Ministry of Education, Al-Tawhid, Student Book, Secondary Semester Program, Level Three, 2016-17, p. 104
The second semester of the seventh-grade text expresses similar sentiment, saying that “those who make the graves of prophets and the righteous into mosques are evil-natured.”
Saudi Ministry of Education, Al-Tawhid, Student Book, Secondary Semester Program, Level One, 2016-17, p. 40
The curriculum reserves its harshest criticisms for Jews, Christians, and people of other faiths, often describing them as kuffar, or “unbelievers.”
In one fifth-grade second semester textbook, the curriculum calls Jews, Christians, and Al Wathaniyeen, or “pagans,” the “original unbelievers” and declares that it is the duty of Muslims to excommunicate them: “For whoever does not [excommunicate them], or whoever doubts their religious infidelity is himself an unbeliever.”
Saudi Ministry of Education, Al-Tawhid, Student Book, Fifth Grade, Second Semester, 2016-17, p. 55
In a chapter listing markers by which one can recognize the approach of the Day of Resurrection, one passage states: “The Hour will not come until Muslims will fight the Jews, and Muslims will kill the Jews.”
Saudi Ministry of Education, Al-Tawhid, Student Book, Secondary Course, Level Two, 2016-17, p. 102.
A recurring and alarming lesson in the curriculum warns against imitating, associating with, or joining the “unbelievers” in their traditions and practices. One passage rejects and denounces the Sufi practice of celebrating the birth of the prophet, accusing Sufis of imitating Christians, i.e. “unbelievers,” in their celebration of the birth of Jesus.

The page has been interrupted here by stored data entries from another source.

DFT results

1. BiIn2SbTe6 (Pm): TM (remark: doubtful: it includes the strain energy of another functional's geometry) formation enthalpy -0.2 eV/atom
2. SrCaPt3Zn (R3m): HSE06 lowest ω_opt(Γ) (< 0 if imaginary) 81.18 cm^-1
3. PbGe8Si3 (P3m1): SOGGA lowest ω_opt(Γ) (< 0 if imaginary) 20.39 cm^-1
4. Li2InAlSe2S2 (C2): PBEsol V/N 23 Å³ per atom
5. LaZn4 (I4/mmm): r²SCAN formation enthalpy -0.3 eV/atom [experiment: LaZn4 (Cmcm): formation enthalpy = -162 kJ/mol (give or take 0.031, at 298 K, by solution calorimetry in tin)]
6. MgScTa (P3m1): PBEsol elastic Debye temperature θ_D 290.8 K
7. BeZn4Se2Te3 (Cm): r²SCAN formation enthalpy -0.6 eV/atom
8. ScMo5 (C2/m), +0.75% biaxial strain in the (001) plane: PBEsol V/N 16 Å³ per atom
9. KRb2Cu3P2 (R-3m): r²SCAN+rVV10 formation enthalpy -0.4 eV/atom
10. CaRuPdIn (F-43m): HSE06 average DOS within approximately ±0.2 eV of the Fermi level 0.461 states/eV per atom, average v_F 5.965 10⁵ m/s, shear modulus (VRH average) 50.72 GPa, Young's modulus (Voigt–Reuss–Hill average) 131.6 GPa, elastic constant C11 163.9 GPa, elastic constant C12 80.64 GPa
11. WNb (P2_1/m): SCAN+rVV10 average DOS within approximately ±0.2 eV of the Fermi level 0.629 states/eV per atom, average v_F 6.484 10⁵ m/s
12. AgPbBr3 (Pm), +2.4% biaxial strain in the (001) plane, other dimensions held: HSE06 calculated E_g (direct) 3.361 eV
13. SrGeNb2O8 (C2/m), -1% biaxial strain in the (001) plane: HSE06 cell length a 8.790 Å, b-axis lattice constant 5.717 Å, cell parameter along the c axis 7.204 Å, calculated density 4.349 g/cm³, average nearest-neighbor distance ⟨d_NN⟩ 1.887 Å, d_min(Ge–first shell) 1.844 Å
14. MgHgO2 (R-3m), at 8 GPa: r²SCAN (remark: without LO-TO splitting) highest Γ-point phonon frequency 721 cm^-1
15. TiO2 (Ibam): PBEsol formation enthalpy -3.0 eV/atom [experiment: TiO2 (rutile, P42/mnm): formation enthalpy = -944.6 kJ/mol (298 K)]
16. BaMgGa3 (I-4m2): HSE06 (remark: without LO-TO splitting) highest Γ-point phonon frequency 228 cm^-1
17. Mg6Cu2AuBi3 (Immm): BEEF-vdW formation enthalpy -0.1 eV/atom
18. Hf3Zn2CdGa6 (C2/m): PBEsol longitudinal wave speed c_L in a polycrystal 4.432 km s⁻¹, polycrystalline shear wave velocity 2.525 km s⁻¹, elastic Debye temperature θ_D 328.1 K
19. Al2Rh (Pmmm): HSE12s V/N 14 Å³ per atom
20. Mg8SeSTe6 (Pm): r²SCAN formation enthalpy -1.2 eV/atom
21. Zr3RuZn2 (P4/mmm): HSEsol lowest ω_opt(Γ) (< 0 if imaginary) 86.80 cm^-1
22. Ta2W2Ag (I4/mmm): optB86b-vdW formation enthalpy 0.2 eV/atom
23. HfTi4S4Se6 (P3m1): r²SCAN+D3(BJ) cell length a 3.531 Å, cell parameter along the c axis 29.69 Å, calculated density 5.036 g/cm³, average nearest-neighbor distance ⟨d_NN⟩ 2.511 Å, d_min(Se–first shell) 2.545 Å, longest Se bond length in the first coordination shell 2.624 Å
24. PdAu3 (I4/mmm): PBEsol electron-phonon resistivity at 300 K 2 uOhm cm
25. Zr2VC3 (I4/mmm): PET-OMat-S (machine-learned potential) formation enthalpy -0.6 eV/atom
26. In2CdF4 (I4/mmm), +1.2% biaxial strain in the (001) plane: rVV10 lowest ω_opt(Γ) (< 0 if imaginary) 53.98 cm^-1
27. PbGeTeO6 (P312): r²SCAN low-frequency dielectric constant 17 [experiment: static permittivity = 21 (trigonal layered, ordered Ge/Te octahedra, ceramic, along c, 300 K, dielectric measurement)]
28. EuLiSF (P4/nmm): HSE12s elastic constant C44 36.72 GPa, maximum site-projected spin moment 6.888 Bohr magnetons, Poisson's ratio (Hill) 0.240, longitudinal wave speed c_L in a polycrystal 4.477 km s⁻¹, polycrystalline shear wave velocity 2.619 km s⁻¹, elastic Debye temperature θ_D 333.8 K
29. Ga5NSb4 (Cm): r²SCAN calculated density 5.770 g/cm³, average nearest-neighbor distance ⟨d_NN⟩ 2.381 Å, cell length a 13.55 Å, b-axis lattice constant 4.149 Å, cell parameter along the c axis 10.07 Å, lattice parameter β (conventional cell) 120.2 °
30. HfNiRhIn (F-43m), on the lattice of HfRuRhIn: PBEsol magnetic moment per atom 0.0 μ_B/atom
31. W3NbGeSi7 (P4mm): PET-MAD-S 1.6 (machine-learned potential) lowest ω_opt(Γ) (< 0 if imaginary) 85.30 cm^-1
32. Mg2CdZnS4 (R3m): PBEsol (remark: doubtful) mean electronic dielectric constant ε_∞ 7.399, mean long-wavelength refractive index 2.720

Al-Tawhid, Student Book, Fifth Grade, Second Semester, 2016-17, p. 279
[Translation: Celebrating the prophet’s birth in the spring of every year is prohibited; for it is a new innovation and is in imitation of the Christian celebration of what is known as the birth of Christ.]
In another chapter, “Loyalty to Unbelievers,” the text explicitly calls on Muslims to reserve loyalty to God, the prophet, and other believers and to express hostility and antagonism toward “unbelievers.” It warns Muslims that by imitating “unbelievers” or even joining them in their celebrations, one is at risk of expressing loyalty to them, and worse even, becoming one of them.
Saudi Ministry of Education, Al-Tawhid, Student Book, Secondary Course, Level One, 2016-17, p. 165
The Saudi government’s official denigration of other religious groups, combined with its ban on public practice of other religions, could amount to incitement to hatred or discrimination. International human rights law requires countries to prohibit “[a]ny advocacy of national, racial or religious hatred that constitutes incitement to discrimination, hostility or violence.”
Article 18 of the International Covenant for Civil and Political Rights (ICCPR) states: “Everyone shall have the right to freedom of thought, conscience and religion. This right shall include the freedom to have or adopt a religion or belief of his choice, and freedom, either individually or in community with others and in public or in private, to manifest his religion or relief in worship, observance, practice and teaching.”
“Saudi Arabia’s officials should stop denigrating other people’s personal beliefs,” Whitson said. “After years of reform promises there is apparently still little room for tolerance in the country’s schools.”